**Task brief:**
According to the tutorial on scaling up training with GenTS, which dataset is used for benchmarking?

**Source document:**
Content starts

Scaling Up Training with GenTS

GenTS is built on top of PyTorch Lightning, which means you can leverage all of Lightning’s built-in features for scaling up training — including mixed precision, Distributed Data Parallel (DDP), gradient clipping, callbacks, and more.

This tutorial demonstrates how to use these features to speed up training and handle larger-scale experiments.

[1]:

import time
import torch
import pandas as pd
from lightning import Trainer
from lightning.pytorch.callbacks import EarlyStopping, ModelCheckpoint, Timer

from gents.dataset import SineND
from gents.model import VanillaDDPM

/home/wcx/anaconda3/envs/gents/lib/python3.10/site-packages/tqdm/auto.py:21: TqdmWarning: IProgress not found. Please update jupyter and ipywidgets. See https://ipywidgets.readthedocs.io/en/stable/user_install.html
  from .autonotebook import tqdm as notebook_tqdm
CUDA extension for cauchy multiplication not found. Install by going to extensions/cauchy/ and running `python setup.py install`. This should speed up end-to-end training by 10-50%
Falling back on slow Cauchy kernel. Install at least one of pykeops or the CUDA extension for efficiency.
Falling back on slow Vandermonde kernel. Install pykeops for improved memory efficiency.

Setup

We use a SineND dataset with moderate size for benchmarking. All experiments use the same model architecture (VanillaDDPM) so that we can focus on measuring the effect of different training strategies.

Content ends

**Data provided:**
Content starts

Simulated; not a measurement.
{"formula": "SrBeZr2N4", "space_group": "Cmcm", "property": "refractive index and optical absorption", "method": {"name": "r²SCAN by independent particles, moved to HSE06's gap, without excitons, local fields, phonons or spin–orbit coupling", "program": "dft", "known_error": "In our tests on 54 crystals with direct gaps over 1.2 eV, it missed the refractive index measured below the gap by 3% on average, while Abbe numbers were about a quarter too high, and absorption near the edge was often only half the measured."}, "notes": ["The onsets share the error of HSE06's gap. In our tests on 150 semiconductors to which it gave 1 to 4 eV, HSE06 missed the measured gap by 0.3 eV on average, and was up to about 1 eV too narrow in ionic ones.", "Coordinates of k are in the reciprocal axes of the conventional cell."], "caution": "Some of these results are doubtful; see the notes after them.", "values": {"refractive_index_at_long_wavelengths": 2.7, "electronic_permittivity": 7.3, "refractive_index_at_589_nm": 3.01, "refractive_index_at_589_nm_by_polarisation": {"along a": 3.22, "along b": 2.91, "along c": 2.89}, "birefringence_at_long_wavelengths": 0.116, "birefringence_at_589_nm": 0.334, "abbe_number": null, "onset_of_direct_absorption_at_1_per_μm_eV": 2.23, "onset_above_band_gap_eV": 0.76, "onset_of_direct_absorption_at_10_per_μm_eV": 2.79, "direct_absorption_at_589_nm_per_μm": 0.15, "efficiency_of_an_ideal_solar_cell_0.5_μm_thick_by_direct_absorption_percent": 11.8}, "structure": {"cell": {"a": 3.268, "b": 11.053, "c": 10.869}, "sites": [["Sr", "4c", 0, 0.0984, 0.25], ["Be", "4c", 0, 0.824, 0.25], ["Zr", "8f", 0, 0.3651, 0.0548], ["N", "4a", 0, 0, 0], ["N", "4c", 0, 0.4095, 0.25], ["N", "8f", 0, 0.2562, 0.6144]], "relaxed_in": "r²SCAN", "starting_structure": "a calculated one from the Alexandria database"}, "ground_state": {"method": "r²SCAN", "program": "dft", "energy_above_hull_meV_per_atom": 0, "magnetic_order": "none"}, "notes_on_the_results": {"notes": ["Every transition is moved up by 0.61 eV, which makes the least direct gap 1.70 eV, as in HSE06. The band gap in HSE06 is 1.47 eV, and without phonons nothing is absorbed between the two.", "The transition across r²SCAN's least direct gap, at a point near k = (0, 1, 0.17), is forbidden or nearly so: its Kane energy 2|p|²/m is under 0.01 eV. The first transition at that point whose mean Kane energy is 1 eV or more lies 0.60 eV higher.", "Direct absorption that is under 1 per μm, but can still matter in a thick piece, begins at the least direct gap of 1.70 eV.", "Some polarisation reaches 1 per μm at 2.17 eV, and at 2.40 eV all of them do, a spread of 0.23 eV. By axis, it is first reached at 2.22 eV along a, 2.40 eV along b and 2.17 eV along c.", "Up to 9 eV, the mean ε₂, smoothed by 0.1 eV, has a peak of 8.4 at 4.9 eV.", "Light of 589 nm lies above the direct gap, so the index there is the real part of a complex one, which we haven't tested and which can change fast with the wavelength. The mean index rises by 0.2225 from 656 to 486 nm, for an Abbe number of 9.0, which doesn't count, since the crystal absorbs at or near those wavelengths.", "Sunlight (AM1.5G) offers 30.1 mA/cm² above the band gap of 1.47 eV, of which a film 500 nm thick on a mirror, with no reflection at its front, absorbs 11.2 by direct transitions. With only the radiative loss of a perfect absorber with that gap, a film's efficiency would be 11.8%.", "The remaining notes are on the crystal's structure and ground state.", "At its size, the gap in r²SCAN is typically 20 to 40% too narrow, by our tests, and can be under half the real one."]}, "run_times": {"this_property": ["HSE06 single point with band energies (16 atoms, 96 k-points, bands at 2 k-points): 29 s on 16 vCPUs (Intel Xeon).", "r²SCAN single point with independent-particle optics (16 atoms, 192 k-points, 131 bands, k·p interpolation between the k-points): 2.8 min on 4 vCPUs (Intel Xeon).", "r²SCAN single point with independent-particle optics (16 atoms, 192 k-points, 1 k-point for the optics, 51 empty bands): 49 s on 4 vCPUs (Intel Xeon).", "Together these used 22 vCPU-minutes."]}}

Content ends

**Answer to this task:**
A SineND dataset with moderate size.